PROMPT ::
What is needed here is an exact copy of all the records below.

= = =

Task: estimate the DFT-PBE result for a two-dimensional crystal of VSnS2Se2 (in-plane uniaxial ε = -0.75%, ⊥ shortest lattice translation).
Answer: DOS within ~0.2 eV of EF 0.509 states/eV per atom, spin polarisation in the vicinity of the Fermi level 61.34 %, largest atomic spin magnetic moment 0.922 μB, E_strain 0.519 meV per atom and σ2D (uniaxial, tensile positive) -0.478 N/m

Task: estimate the DFT-PBE result for HfSSe (space group R3m) (+2% uniaxial strain along [1-100]).
Answer: directionally averaged hole effective mass (harmonic mean) 0.353 m0, E_strain 1.803 meV per atom and uniaxial stress σ (positive in tension) 1.365 GPa

Q: What does HSE06@PBE give for SnGeSSe (space group Pm, monoclinic) ((001) biaxial strain, ε∥ = +2%, ε⊥ = 0)?
A: The calculated energy band gap is 1.35 eV.

Q: What does DFT-PBE give for Zn2As3I (space group C2/c, monoclinic) (-1.5% uniaxial strain parallel to [010])?
A: The a-axis length is 8.124 Å, the unit-cell parameter b is 9.230 Å, the lattice parameter c is 7.838 Å, the calculated density is 5.535 g/cc, the mean nearest-neighbour distance is 2.531 Å and the min. As–1NN distance is 2.452 Å.

Q: What does DFT-PBEsol give for YSc2Ga3N6 (space group C2, monoclinic) (constrained to the YSc2Al3N6 lattice)?
A: The mean nearest-neighbour distance is 2.095 Å and the average of the 6 shortest interatomic distances from the Ga site is 2.151 Å.

Task: estimate the DFT-PBE result for Y6AlGaN8 (space group C2/m, monoclinic).
Answer: average of the 6 shortest interatomic distances from the Al site 2.235 Å

Task: estimate the DFT-PBEsol result for PbHfO3 (space group Pnma, orthorhombic).
Answer: calculated direct gap Eg,dir 2.633 eV
When PbHfO3 (perovskite, Pbam) is measured, the band gap is 3.4 eV (optical measurement).

Task: estimate the PBE+D3(BJ) result for AlPS2Te2 (space group C2, monoclinic).
Answer: volume per atom 28.5 Å^3/atom

Q: What does PET-OMat-S+D3(BJ) (machine-learned potential) give for WMoS2Se2 (space group Pm, monoclinic)?
A: The volume per atom is 18.7 Å^3/atom.

Q: What does PET-OMat-S (machine-learned potential) give for Cs4BiNbI12 (space group R-3m, rhombohedral)?
A: The E_f is -1.10 eV per atom.

Q: What does DFT-PBEsol give for Ni3Cu4 (space group C2/m) (+1.5% uniaxial strain along [010])?
A: The volume per atom is 11.0 Å^3/atom.

Q: What does DFT-PBEsol give for L12 TiZn3 (space group Pm-3m) (remark: without LO-TO splitting)?
A: The highest phonon wavenumber at q = 0 (without LO–TO splitting) is 264 1/cm.

Q: What does GW (G0W0@PBE) give for tetragonal PbTiO3 (space group P4mm) (-3.6% biaxial strain in the (001) plane)?
A: The calculated direct gap Eg,dir is 4.265 eV.

Task: estimate the DFT-PBEsol result for a two-dimensional crystal of C (remark: without LO-TO splitting).
Answer: highest phonon wavenumber at q = 0 (without LO–TO splitting) 1589 1/cm

Task: estimate the vdW-DF-cx result for CrTaTe4 (space group P2/m, monoclinic) (ferromagnetically ordered).
Answer: DOS within ~0.4 eV of EF 0.453 states/eV per atom, spin polarisation in the vicinity of the Fermi level 6.70 % and largest atomic spin magnetic moment 2.741 μB

Q: What does DFT (LDA) give for Ni7Al2Sn2 (space group P-6m2, hexagonal)?
A: The calculated energy band gap is 0.00 eV.

Task: estimate the DFT-PBEsol result for InAlZnO4 (space group R3m, rhombohedral).
Answer: average electron effective mass 0.25 m0

Q: What does PBE+U give for Na6TiVO7 (space group Pc)?
A: The largest atomic spin magnetic moment is 0.950 μB.

Q: What does DFT-PBE give for HgSnSTe (space group P4/mmm, tetragonal) (P = 1.5 GPa)?
A: The volume per atom is 26.5 Å^3/atom.

Q: What does PET-OMat-S (machine-learned potential) give for CoPt3Si4 (space group Pm, monoclinic)?
A: The shear modulus (VRH average) is 75.18 GPa, the VRH-averaged elastic modulus E is 198.1 GPa, the Poisson's ratio (Voigt–Reuss–Hill average) is 0.318, the aggregate compressional wave velocity VP is 5.077 km/s, the aggregate shear-wave velocity VS is 2.624 km/s and the ΘD (elastic) is 359.6 K.

Q: What does MACE-MPA-0 (machine-learned potential) give for Mn2ZnCuIn8 (space group P422, tetragonal)?
A: The volume per atom is 21.1 Å^3/atom.

Q: What does LDA+U give for Ca2TiSnO6 (space group Pmm2, orthorhombic)?
A: The calculated direct gap Eg,dir is 3.403 eV.

Q: What does DFT-PBE give for InAlO3 (space group R3m, rhombohedral) (-0.8% uniaxial strain parallel to [0001])?
A: The calculated direct gap Eg,dir is 2.272 eV.

Task: estimate the rVV10 result for WMoSi4 (space group Cmme, orthorhombic) (-2% (010) biaxial strain).
Answer: calculated energy band gap 0.00 eV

= = =

WRITTEN ANSWER ::
Task: estimate the DFT-PBE result for a two-dimensional crystal of VSnS2Se2 (in-plane uniaxial ε = -0.75%, ⊥ shortest lattice translation).
Answer: DOS within ~0.2 eV of EF 0.509 states/eV per atom, spin polarisation in the vicinity of the Fermi level 61.34 %, largest atomic spin magnetic moment 0.922 μB, E_strain 0.519 meV per atom and σ2D (uniaxial, tensile positive) -0.478 N/m

Task: estimate the DFT-PBE result for HfSSe (space group R3m) (+2% uniaxial strain along [1-100]).
Answer: directionally averaged hole effective mass (harmonic mean) 0.353 m0, E_strain 1.803 meV per atom and uniaxial stress σ (positive in tension) 1.365 GPa

Q: What does HSE06@PBE give for SnGeSSe (space group Pm, monoclinic) ((001) biaxial strain, ε∥ = +2%, ε⊥ = 0)?
A: The calculated energy band gap is 1.35 eV.

Q: What does DFT-PBE give for Zn2As3I (space group C2/c, monoclinic) (-1.5% uniaxial strain parallel to [010])?
A: The a-axis length is 8.124 Å, the unit-cell parameter b is 9.230 Å, the lattice parameter c is 7.838 Å, the calculated density is 5.535 g/cc, the mean nearest-neighbour distance is 2.531 Å and the min. As–1NN distance is 2.452 Å.

Q: What does DFT-PBEsol give for YSc2Ga3N6 (space group C2, monoclinic) (constrained to the YSc2Al3N6 lattice)?
A: The mean nearest-neighbour distance is 2.095 Å and the average of the 6 shortest interatomic distances from the Ga site is 2.151 Å.

Task: estimate the DFT-PBE result for Y6AlGaN8 (space group C2/m, monoclinic).
Answer: average of the 6 shortest interatomic distances from the Al site 2.235 Å

Task: estimate the DFT-PBEsol result for PbHfO3 (space group Pnma, orthorhombic).
Answer: calculated direct gap Eg,dir 2.633 eV
When PbHfO3 (perovskite, Pbam) is measured, the band gap is 3.4 eV (optical measurement).

Task: estimate the PBE+D3(BJ) result for AlPS2Te2 (space group C2, monoclinic).
Answer: volume per atom 28.5 Å^3/atom

Q: What does PET-OMat-S+D3(BJ) (machine-learned potential) give for WMoS2Se2 (space group Pm, monoclinic)?
A: The volume per atom is 18.7 Å^3/atom.

Q: What does PET-OMat-S (machine-learned potential) give for Cs4BiNbI12 (space group R-3m, rhombohedral)?
A: The E_f is -1.10 eV per atom.

Q: What does DFT-PBEsol give for Ni3Cu4 (space group C2/m) (+1.5% uniaxial strain along [010])?
A: The volume per atom is 11.0 Å^3/atom.

Q: What does DFT-PBEsol give for L12 TiZn3 (space group Pm-3m) (remark: without LO-TO splitting)?
A: The highest phonon wavenumber at q = 0 (without LO–TO splitting) is 264 1/cm.

Q: What does GW (G0W0@PBE) give for tetragonal PbTiO3 (space group P4mm) (-3.6% biaxial strain in the (001) plane)?
A: The calculated direct gap Eg,dir is 4.265 eV.

Task: estimate the DFT-PBEsol result for a two-dimensional crystal of C (remark: without LO-TO splitting).
Answer: highest phonon wavenumber at q = 0 (without LO–TO splitting) 1589 1/cm

Task: estimate the vdW-DF-cx result for CrTaTe4 (space group P2/m, monoclinic) (ferromagnetically ordered).
Answer: DOS within ~0.4 eV of EF 0.453 states/eV per atom, spin polarisation in the vicinity of the Fermi level 6.70 % and largest atomic spin magnetic moment 2.741 μB

Q: What does DFT (LDA) give for Ni7Al2Sn2 (space group P-6m2, hexagonal)?
A: The calculated energy band gap is 0.00 eV.

Task: estimate the DFT-PBEsol result for InAlZnO4 (space group R3m, rhombohedral).
Answer: average electron effective mass 0.25 m0

Q: What does PBE+U give for Na6TiVO7 (space group Pc)?
A: The largest atomic spin magnetic moment is 0.950 μB.

Q: What does DFT-PBE give for HgSnSTe (space group P4/mmm, tetragonal) (P = 1.5 GPa)?
A: The volume per atom is 26.5 Å^3/atom.

Q: What does PET-OMat-S (machine-learned potential) give for CoPt3Si4 (space group Pm, monoclinic)?
A: The shear modulus (VRH average) is 75.18 GPa, the VRH-averaged elastic modulus E is 198.1 GPa, the Poisson's ratio (Voigt–Reuss–Hill average) is 0.318, the aggregate compressional wave velocity VP is 5.077 km/s, the aggregate shear-wave velocity VS is 2.624 km/s and the ΘD (elastic) is 359.6 K.

Q: What does MACE-MPA-0 (machine-learned potential) give for Mn2ZnCuIn8 (space group P422, tetragonal)?
A: The volume per atom is 21.1 Å^3/atom.

Q: What does LDA+U give for Ca2TiSnO6 (space group Pmm2, orthorhombic)?
A: The calculated direct gap Eg,dir is 3.403 eV.

Q: What does DFT-PBE give for InAlO3 (space group R3m, rhombohedral) (-0.8% uniaxial strain parallel to [0001])?
A: The calculated direct gap Eg,dir is 2.272 eV.

Task: estimate the rVV10 result for WMoSi4 (space group Cmme, orthorhombic) (-2% (010) biaxial strain).
Answer: calculated energy band gap 0.00 eV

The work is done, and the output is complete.